Cbc] So? I'm really not sure why you ar bothering to read my posts. You want to talk about socialism and predict revolutionary conditions. I don't. I want to talk about how to organize mass movements in the present. I just don't find it interesting to talk about what socialism is and whether it's a good or a bad thing.
SA] If a socialist movement achieves power, maybe society will become "less atomized," but it will still be true that you can't make friends in a sensory deprivation tank. Maybe the workings of society will become "more transparent," but you still won't be able to know the population of a country just by living in it. Maybe there will be some attenuation in the division of labor, but it will still be true that an individual can't build a power plant all by himself. Et cetera.

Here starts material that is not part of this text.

Simulation summary

We ran r2SCAN on B solute at the Σ11 (332)/[11̄0] symmetrical tilt grain boundary of bcc Mo (1 solute atom per 0.93 nm²) (remark: this method missed its lab check) and found that its segregation energy from an interstitial site in bulk Mo (negative if bound) (most stable site) is -2.35 eV.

Cbc] Again, So? I still don't understand what your point is in arguing with me. I'm not arguing for socialism or trying to convert anyone to it. I simply don't have a dog in this race.

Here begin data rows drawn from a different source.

Task: estimate the PET-OMat-S (machine-learned potential) result for Mg3Zn2S2SeTe2 in Cm.
Answer: B0 45 GPa

Q: What does PBEsol give for Ag1 Br5 I1 Sr1 in P1?
A: The B0 is 10 GPa.

Q: What does PET-OMAD-S (machine-learned potential) give for Mo5 Nb3 in C2?
A: The B0 is 218 GPa.

Q: What does PBEsol give for Al4 Ca1 Cu1 Ge2 in R3̄m?
A: The B0 is 72 GPa.

Q: What does PET-OMat-S (machine-learned potential) give for Ag2 Ge1 Mg1 S4 in P4̄2m?
A: The B0 is 54 GPa.

Task: estimate the PET-MAD-S 1.6 (machine-learned potential) result for Cu1 Ga1 S1 Te1 in Cc.
Answer: B0 64 GPa

Task: estimate the HSE06 result for Ge1 La1 N1 Ru1 in P4/nmm.
Answer: B0 144 GPa

Q: What does PBEsol give for BNbO4 in I41/amd?
A: The B0 is 274 GPa.

Task: estimate the HSE06 result for Ni1 Ru3 Si2 in P4̄m2.
Answer: B0 227 GPa

Q: What does r2SCAN give for Te in P3₁21 (at 1.5 gigapascals)?
A: The B0 is 30 GPa.
In the lab, Te (P3121) at ambient pressure shows a bulk modulus of 23 GPa (measurement temperature between 1 and 300 K).

Task: estimate the PET-OMat-S (machine-learned potential) result for Cd2 Se4 Sn1 in I4̄2m.
Answer: B0 23 GPa

Q: What does SOGGA11 give for Sr6Pb2SO in Fm-3m?
A: The B0 is 29 GPa.

Q: What does MACE-MPA-0 (machine-learned potential) give for Ba2AgCu in R3m?
A: The B0 is 12 GPa.

Task: estimate the PBEsol result for Ag1 Hg2 I5 in P1.
Answer: B0 5 GPa

Task: estimate the PET-OMAD-S (machine-learned potential) result for stannite Cu₂ZnSiSe₄.
Answer: B0 71 GPa

Task: estimate the SevenNet-l3i5 (machine-learned potential) result for Al1 As1 B3 Sb3 in Pm.
Answer: B0 69 GPa

Q: What does PBEsol give for Ga1 Ge1 Rh1 Ru1 in F4̄3m?
A: The B0 is 221 GPa.

Q: What does PET-OMat-S (machine-learned potential) give for Co1 Mg2 Zn3 in R3̄m?
A: The B0 is 79 GPa.

Task: estimate the HSE06 result for Zr4GaSi in I422.
Answer: B0 122 GPa

Q: What does PET-OMat-S (machine-learned potential) give for Ba4 Ca3 Sb4 Sc1 in I4̄2m?
A: The B0 is 28 GPa.

Task: estimate the SevenNet-0 (machine-learned potential) result for Ni2Bi in Fd-3m.
Answer: B0 105 GPa

Task: estimate the PET-MAD-S 1.6 (machine-learned potential) result for Ag1 Ba1 Mg1 in I4/mmm.
Answer: B0 27 GPa

Q: What does PET-OMat-S (machine-learned potential) give for ordered Mg₃Al₀.₅In₀.₅ in P4/mmm?
A: The B0 is 40 GPa.

Task: estimate the PBEsol result for O6 Sb1 Sc1 Sr2 in C2/m.
Answer: B0 154 GPa

Q: What does PBEsol give for ordered CdTe₀.₇₅Se₀.₂₅ in P4̄3m?
A: The B0 is 44 GPa.

Q: What does PBEsol give for Sc4Au6CuPd in I4mm?
A: The B0 is 137 GPa.

Q: What does LDA give for Au1 O2 Sc1 in R3̄m?
A: The B0 is 165 GPa.

Q: What does PBEsol give for Al5 Pt1 in I4/mcm?
A: The B0 is 110 GPa.

Task: estimate the r2SCAN result for hR24-WB₃.
Answer: B0 300 GPa

Q: What does PET-OMAD-S (machine-learned potential) give for Al2 Co1 Rh1 in Fm3̄m?
A: The B0 is 187 GPa.

Q: What does MACE-MPA-0 (machine-learned potential) give for Co1 Mn2 Ru3 Sn2 in Fmmm?
A: The B0 is 194 GPa.

Task: estimate the r2SCAN result for ordered Ta₅Si₀.₅Ge₀.₅ in C2/m.
Answer: B0 203 GPa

SA] In that sense, exercises like Cottrell/Cockshott's are useful, because by reasoning through the features a non-market economy *might* have, they can identify certain features that any non-market economy *must* have.
Cbc] Sounds boring.
SA] For example, it becomes clear in reading their book that any non-market economy with a division of labor must maintain a centralized list of all products and the input-output matrices of each of those products.
Cbc] Mabel is peacefully laboring away in Kansas making whatevers. James is peacefully laboring away in Reims making whatevers. Jim's boss installs a new machine and suddenly Mabel's life in Kansas changes foreever. What Jim does thousands of miles away transforms Mabel's life. Everyy one on the planet is so linked in millions of ways with everyone else, that everyone is subject to forces that no one really understands and can control.
This must stop. When we stop it. When we destroy those millions of interconnections that enslave us all, be ur wages high or low, we may find ourselves in a pickle. So be it. We, or our children or grandchildren will have to work it out the best that they can.
Now - I really don't care whether this convinces you or not. I am not in the business of converting people to socialism or marxism. I do want to persuade a few dozen people in Bloomington/Normal that demos are important and that they can't wait for Obama to do it, and if things heat up, some of those people, will start feeling uncomfortable, they will feel that whatever they accomplish in B/N somehow is not stable because there are all those links with the ret of the world. I watched a younng woman sit on the floor in a friend's living room and talk herself into socialism. I didn't say a word.
Now this may make as little sense to you as your post makes to me. I guess we just have to find other thngs to talk about. I have no desire to persuade you to be a socialist or a marxist. Nor am I going to argue about the details of socialism or even argue about whether one should argue about those details.
And I really don't understand why you read or respond to my posts.
Carrol
SA] Logically, it is just impossible for such an economy to lack those things. (Unless the "unknowable conditions" of the socialist future include such things as the spontaneous emergence of universal human powers of telepathy. I sometimes get the feeling that Carrol really has faith that such things will magically evolve to save the socialist future.)
There's actually a lot their book can tell you about any non-market future, assuming such a future were to come to pass.